On Saturday, Andrej Babis said that the the strike on the Syrian regime, which has been targeting civilians with chemical weapons, was inevitable

PRAGUE, April 16. /TASS/. Czech Prime Minister Andrej Babis changed his stance on the air strikes on Syria, carried out by the US, Great Britain and France, after a conversation with President of the Czech Republic Milos Zeman, as can be seen from the statements he made while talking with reporters.

"It would have been better if the strike was conducted after the United Nations Security Council had issued a mandate," Babis said.

On Saturday, the Czech prime minister said that the "the strike on the Syrian regime, which has been targeting civilians with chemical weapons, was inevitable."

Babis also criticized the Saturday statements made by Czech Defense Minister Karla Slechtova and Foreign Minister Martin Stropincky, saying they had been hasty to assess the missile attack on Syria after the first reports from the Middle East.

"The problem was that our two ministers were competing to see who is the first to make a statement, they were addressing press conferences.
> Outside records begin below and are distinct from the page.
These are the states per eV and atom near the edges, by slices of height in Å, for the upper half of the slab. Energies are in eV from the crystal's valence top.

| Energy | −1.1 to 1.1 | 1.1 to 3.4 | 3.4 to 5.7 | 5.7 to 8.0 |
| --- | --- | --- | --- | --- |
| −2.40 | 0.512 | 0.441 | 0.472 | 0.436 |
| −2.20 | 0.636 | 0.440 | 0.561 | 0.678 |
| −2.00 | 0.608 | 0.442 | 0.517 | 0.762 |
| −1.80 | 0.566 | 0.468 | 0.507 | 0.907 |
| −1.60 | 0.622 | 0.543 | 0.594 | 0.679 |
| −1.40 | 0.705 | 0.668 | 0.692 | 0.675 |
| −1.20 | 0.772 | 0.818 | 0.893 | 0.893 |
| −1.00 | 0.713 | 0.890 | 0.984 | 1.041 |
| −0.80 | 0.810 | 0.936 | 0.973 | 1.042 |
| −0.60 | 0.969 | 0.974 | 0.955 | 1.000 |
| −0.40 | 1.233 | 1.121 | 0.987 | 1.260 |
| −0.20 | 1.256 | 0.911 | 0.763 | 1.557 |
| 0.00 | 0.337 | 0.231 | 0.259 | 0.662 |
| 0.20 | 0.010 | 0.006 | 0.009 | 0.024 |
| 0.40 | 0.000 | 0.000 | 0.000 | 0.000 |
| 0.60 | 0.000 | 0.000 | 0.000 | 0.000 |
| 0.80 | 0.000 | 0.000 | 0.000 | 0.000 |
| 1.00 | 0.000 | 0.000 | 0.000 | 0.000 |
| 1.20 | 0.000 | 0.000 | 0.000 | 0.000 |
| 1.40 | 0.000 | 0.000 | 0.000 | 0.000 |
| 1.60 | 0.005 | 0.001 | 0.000 | 0.000 |
| 1.80 | 0.453 | 0.092 | 0.003 | 0.001 |
| 2.00 | 1.760 | 0.359 | 0.012 | 0.008 |
| 2.20 | 1.104 | 0.250 | 0.019 | 0.023 |
| 2.40 | 0.883 | 0.384 | 0.336 | 0.675 |
| 2.60 | 0.382 | 0.292 | 0.650 | 2.180 |
| 2.80 | 0.018 | 0.017 | 0.166 | 0.803 |
| 3.00 | 0.000 | 0.000 | 0.002 | 0.012 |
| 3.20 | 0.000 | 0.000 | 0.000 | 0.000 |
| 3.40 | 0.000 | 0.000 | 0.000 | 0.000 |
| 3.60 | 0.000 | 0.000 | 0.000 | 0.000 |
| 3.80 | 0.000 | 0.000 | 0.000 | 0.000 |
| 4.00 | 0.000 | 0.000 | 0.000 | 0.000 |
| 4.20 | 0.000 | 0.000 | 0.000 | 0.000 |

### The (001) face

The slab has 42 atoms in 2 repeats of the crystal, and as cut is 22.7 Å thick. No thicker one was run in DFT.

This is VASP's electrostatic energy of an electron, averaged over planes, on the slab's own zero. Each pair is a height above the slab's middle in Å and the energy in eV.

```
−18.01 4.809; −17.51 4.809; −17.01 4.808; −16.51 4.808; −16.01 4.808; −15.51 4.808; −15.01 4.807; −14.51 4.804; −14.01 4.789; −13.51 4.707; −13.01 4.300; −12.51 2.420; −12.01 1.582; −11.51 2.211; −11.01 2.303; −10.51 −2.463; −10.01 −5.159; −9.51 −2.647; −9.01 0.072; −8.51 −2.458; −8.01 −2.934; −7.51 −0.996; −7.01 −1.924; −6.51 −4.264; −6.01 −4.794; −5.51 −4.095; −5.01 −4.726; −4.51 −3.031; −4.01 −0.409; −3.51 −2.663; −3.01 −2.931; −2.51 −0.818; −2.01 −2.256; −1.51 −4.452; −1.01 −4.494; −0.51 −3.775; −0.01 −4.133; 0.49 −3.817; 0.99 −4.421; 1.49 −4.499; 1.99 −2.360; 2.49 −0.741; 2.99 −2.907; 3.49 −2.703; 3.99 −0.424; 4.49 −2.953; 4.99 −4.690; 5.49 −4.164; 5.99 −4.749; 6.49 −4.309; 6.99 −2.035; 7.49 −0.907; 7.99 −2.917; 8.49 −2.519; 8.99 0.052; 9.49 −2.518; 9.99 −5.143; 10.49 −2.635; 10.99 2.223; 11.49 2.255; 11.99 1.578; 12.49 2.361; 12.99 4.273; 13.49 4.702; 13.99 4.788; 14.49 4.804; 14.99 4.807; 15.49 4.808; 15.99 4.808; 16.49 4.808; 16.99 4.808; 17.49 4.809; 17.99 4.809
```

The vacuum level, read 1.5 Å from the cell's edge, is 4.808 eV. It changes by 0.000 eV over the next 0.7 Å inward.

The potential across the (001) slab in r²SCAN+rVV10+U, with the crystal's band edges placed on it.

VASP printed the potential at each atom's core, and the levels at the k-points of the slab's highest filled one and its lowest empty one:

```
 average (electrostatic) potential at core
       1 -47.3680       2 -47.1816       3 -47.1251       4 -47.2780       5 -47.2777
       6 -47.1246       7 -47.1819       8 -47.3673       9 -99.9590      10-100.7238
      11-100.7239      12 -99.9589      13 -71.0564      14 -71.2957      15 -71.5132
      16 -71.5766      17 -71.6726      18 -71.6982      19 -71.7259      20 -71.7224
      21 -71.7305      22 -71.7285      23 -71.5631      24 -71.5729      25 -71.9428
      26 -71.9441      27 -71.9440      28 -71.9428      29 -71.5729      30 -71.5632
      31 -71.7284      32 -71.7305      33 -71.7224      34 -71.7259      35 -71.6982
      36 -71.6725      37 -71.5766      38 -71.5132      39 -71.2956      40 -71.0564
      41 -88.8002      42 -88.8002

 spin component 1
 k-point     1 :       0.0000    0.0000    0.0000
  band No.  band energies     occupation 
    164      -2.9956      1.00000
    165      -2.8832      1.00000
    166      -2.8798      1.00000
    167      -0.5444      0.00000
    168      -0.5107      0.00000
    169       2.7108      0.00000

 spin component 2
 k-point     6 :       0.5000    0.3333    0.0000
  band No.  band energies     occupation 
    144      -3.1931      1.00000
    145      -3.0136      1.00000
    146      -3.0130      1.00000
    147      -1.1737      0.00000
    148      -1.1175      0.00000
    149      -1.0428      0.00000
```

The potential at each atom's core, in eV, is compared with that at the same site of the crystal. The atoms marked as inner give the shift between the two zeros, and the others show how far the face's influence reaches.

| Atom | Height (Å) | In the slab | In the crystal | Shift | Inner |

I would like to note that it did not reflect the entire government’s position," Babis said.

The Czech prime minister also called for resolving the Syrian conflict through diplomatic means. In his view, in order to achieve this goal, Russia, the European Union, the United States, Turkey and Israel need to cooperate, while the EU should step up its activities as far as the Syria issue is concerned.

Missile attack on Syria

According to the Russian Defense Ministry, the missile attack on Syria’s military and civilian infrastructure facilities was carried out by US warplanes and naval ships in cooperation with British and French on Saturday. The Syrian air defenses managed to shoot down 71 out of 103 missiles fired by the United States and its allies.

Earlier, the US, Great Britain and France claimed the strikes had been conducted in response to an alleged chemical weapons attack in Douma, a suburb of the Syrian capital.

Washington, London and Paris claimed the strikes to be a response to a chemical weapons attack, which had allegedly happened in the Syrian town of Douma on April 7. Reports about the incident had been spread by a number of non-government organizations, including the White Helmets.

The Russian Foreign Ministry slammed those allegations as a bogus story, while Russia’s Defense Ministry pointed out that the White Helmets were not a reliable source of information as they were known for spreading fabricated news.

On April 9, officers from the Russian Center for Reconciliation of the opposing sides in Syria visited Douma but did not find any traces of chemical weapons.